Can I tell you how much I like Jeremy Roenick?
"If people are going to sit and chastise pro athletes for being cocky - for being suck asses - they need to look at one thing and that's the deal we're going to be signing in about three weeks. Pro athletes are not cocky. Pro athletes care about the game. Everybody out there who calls us spoiled because we play a game - they can kiss my ass....I will say personally, personally, to everybody who calls us spoiled, you guys are just jealous, and screw you guys because we have tried so hard to get this game back on the ice to make it better for the fans. And if you don't realize that, don't come. We don't want you in the rink, we don't want you to watch hockey. Period."
It's been an ongoing source of confusion (and frustration) for me over the past year to know that >80% of hockey fans (and media) blame the players for the lost season. The arguments have been hashed out ad nauseam in sports media and on this blog, but there's one that bears repeating one last time:
This is not a normal labour negotiation. Even if the players "won" the negotiations hands-down, not one of them would make a single cent unless a team owner freely and willingly signed them to a contract. As it is, it appears that they will have "lose" hands-down, and be the first sports union in my memory to emerge from contract negotiations freely admitting it.
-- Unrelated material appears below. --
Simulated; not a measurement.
{"formula": "Tl5CmS4", "space_group": "C2/m", "property": "magnetic ordering temperature, exchange couplings and magnons", "method": {"name": "r²SCAN+rVV10 fit to collinear orders' energies, with a classical Monte Carlo", "program": "The DFT code and UppASD 6.0.2", "known_error": "Our tests had too few crystals with such spins to give its error."}, "notes": ["The couplings are from the energies of collinear orders, with the relaxed crystal held. 14 runs were made, in cells of up to 40 atoms. The k-meshes have 18 to 48 points.", "The Curie–Weiss temperature is much rougher than an ordering temperature, and can have the wrong sign where couplings compete.", "With the same couplings, quantum spins S would have mean-field and Curie–Weiss temperatures (S + 1)/S times as large as these classical ones.", "The remaining notes are on the crystal's structure and ground state.", "Nearly all the compounds of Cm from which the hull is built are copies of like elements' compounds, so a missing competing phase is likelier than usual.", "Without spin–orbit coupling, a narrow gap in r²SCAN+rVV10 of a compound of Sb, Te, Hg or Tl can be too wide as well as too narrow.", "With spin–orbit coupling a gap in r²SCAN+rVV10 is usually too narrow, so it needn't be nearer the real one than the gap without.", "r²SCAN+rVV10 can choose the wrong magnetic order, or give one to a crystal that really has none."], "caution": "Some of these results are doubtful; see the notes after them.", "values": {"neel_temperature_K": null}, "structure": {"cell": {"a": 18.046, "b": 4.113, "c": 8.326, "beta": 111.96}, "sites": [["Tl", "2a", 0, 0, 0], ["Tl", "4i", 0.3029, 0, 0.1913], ["Tl", "4i", 0.346, 0, 0.7086], ["Cm", "2c", 0, 0, 0.5], ["S", "4i", 0.1607, 0, 0.5368], ["S", "4i", 0.4669, 0, 0.2544]], "relaxed_in": "r²SCAN+rVV10", "starting_structure": "a guess, made by putting other elements into another crystal's structure, with its cell estimated from like compounds, by learned potentials and a fit to DFT's volumes"}, "ground_state": {"method": "r²SCAN+rVV10", "program": "dft", "energy_above_hull_meV_per_atom": 17, "magnetic_order": "antiferromagnetic"}, "notes_on_the_results": {"notes": ["Because of the f moments of Cm, none of the figures below is given as a value.", "They are fitted to E = −Σ J e·e over pairs of unit vectors, so a positive J favours parallel spins. There are 4 couplings, out to 9.3 Å, which take in those of longer bonds. Of the couplings, 1 is too small to tell from none, and taken as none. The fit misses the energies by 0.06 meV per spin, where those energies span 6.1 meV per spin. The spins are Cm 7.0 μB, by the orders' net moments. Spin–orbit coupling is left out, and the functional describes the f moments of Cm badly, so what follows may be far from the truth.", "The chief couplings in meV, each with the first atom's number of such neighbours and how their spins lie: Cm–Cm −2.91 (2 at 4.11 Å, opposed), −0.09 (2 at 8.23 Å, parallel), −0.12 (4 at 9.25 Å, half opposed).", "All of one atom's couplings add up to: Cm +5.64 meV. In such a sum each counts as positive where it favours this order. In the model, parallel spins lie 6.1 meV per spin above this order, with the structure held.", "This order isn't quite stable in the model, but cooling it in UppASD finds nothing that is lower by a thousandth of its energy.", "In a classical Monte Carlo (UppASD) it orders at 0.62 K, against 22 K in mean field. Its couplings of over a twentieth of the strongest join the spins only into chains. The Monte Carlo's figure then rests on what little holds the order together, and on the shape of the sample that was simulated, so it isn't given as a value. Whether and where the real crystal orders would also depend on quantum fluctuations and on the anisotropy, which is left out. The Curie–Weiss temperature is −25 K for these classical spins.", "Magnons, by UppASD's linear spin-wave theory without anisotropy: their band is 1.6 meV wide, and long waves travel at 0.99 km/s in the fastest direction. The long waves' speed in the slowest direction couldn't be settled."]}, "run_times": {"this_property": ["r²SCAN+rVV10 single point, 14 runs (spin-polarised): from 21 s (20 atoms, 48 k-points) to 4.0 min (40 atoms, 24 k-points) on 16 vCPUs, summing to 20 min.", "UppASD, classical Heisenberg Monte Carlo temperature scan with the model's ground state and spin waves (2 spins and 8 couplings per cell, supercells of some thousands of spins): 48 s on 16 vCPUs (AMD EPYC).", "Together these used 5.6 vCPU-hours."]}}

As in, "We think this is a terrible deal, but it looks like it's the best we're going to get, and we want to play, so we're signing."
And when the new agreement doesn't work (for various reasons both foreseeable and not), and they are trying to negotiate the next one five years down the road, I guarantee it will again be the players under the gun to "accept the financial realities of the business", etc. etc.. Furthermore, the pundits who, like the last 10 years, spend the next 5 years lambasting Gary Bettman for his sorry management of the NHL product, will again decide that he and the owners are the ones who are guarding the best interests of the league.
It's enough to make this hockey fan sick. I'm forced to conclude that only a part of the fans' animus towards the players can be explained by misguided self-interest. The rest, I'm afraid, is borne out of envy--which is a really distasteful thing to witness on such a large scale. Roenick is right.